Allow me to present Graeme Nattress who wrote a short and highly lucid description of what all the numbers mean. (For those of you who worry about such things, “colour” is the Canadian spelling…)
Component digital video is often referred to as YUV, but this is not an accurate description of component digital video, but instead refers to a set of intermediate qualities used in the formation of analogue composite video. The correct terminology for the components of digital video is Y’ Cb Cr.
The Y’ represents luma, the ‘ is important, reminding us that it is non-linear (gamma corrected). The Cb and Cr are chroma components that are often wrongly referred to as U and V. The Cb is calculated as B’ – Y’, and Cr is R’ – Y’. If you are interested in more details, check out Charles Poynton’s excellent articles here.
The CCDs that capture our image inside our video camera, capture colour by the use of Red, Green, and Blue filters. The phosphors in our CRT monitor, and filters in our LCD monitor and DLP projector also use Red, Green and Blue filters.
Why is it then, that digital video is stored and manipulated as separate luma and chroma components? Separate luma and chroma are used so that the resolution of the chroma can be reduced with respect to the resolution of the luma so that large savings can be made in the amount of data that needs to be transmitted — it is a form of compression. This reduction in the resolution of the chroma components works perceptually as our human vision systems are not as able to see fine details in colour as we are in lightness.

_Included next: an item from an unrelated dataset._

Bi₂S₃ (bismuth(III) sulfide) (P2₁/c, monoclinic) (300 K) was studied in ML-r2SCAN+rVV10, where its lattice thermal conductivity κ_pure of isotopically pure material equals 1.23 W/m-K.

Within ML-DFT (r2SCAN), MoSi₂O₇ (C2, monoclinic) (temperature: 300) is found to have an average LTC at 300 K excluding isotope scattering, from r2SCAN Boltzmann transport calculations of 3.4 W/m-K.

There are a number of methods of chroma sampling, and they each have terminology that refers to the chroma resolution (the second and third numbers) as compared to the luma resolution (first number).
Full resolution luma is represented by the number 4, and as the chroma components Cb and Cr are also 4, there is no reduction in resolution. 4:4:4 sampling is mostly used for RGB images, although it can be used for Y’CbCr, although no camera records 4:4:4 Y’CbCr.
Full resolution luma, and half (2/4 = 0.5) resolution horizontally on the chroma components. This is the traditional broadcast standard for chroma sampling and is used by DigiBeta, DVCpro50 etc.
Full resolution luma and quarter (1/4 = 0.25) resolution chroma components. This is the system used by NTSC DV and PAL DVCPro.
This picture, above, illustrates PAL DV 4:2:0 chroma sampling. Full resolution luma, and half resolution in the horizontal direction and vertical direction for the chroma components. 4:2:0 is a very complex chroma sampling with many variants depending on whether the video is progressive or interlaced, or if it is being used by PAL DV or MPEG2.
4:2:0 compresses the resolution of the colour to 1/4, just like 4:1:1 compresses the resolution of the colour, but whereas the compression in 4:1:1 is horizontal only, the compression in 4:2:0 is horizontal and vertical.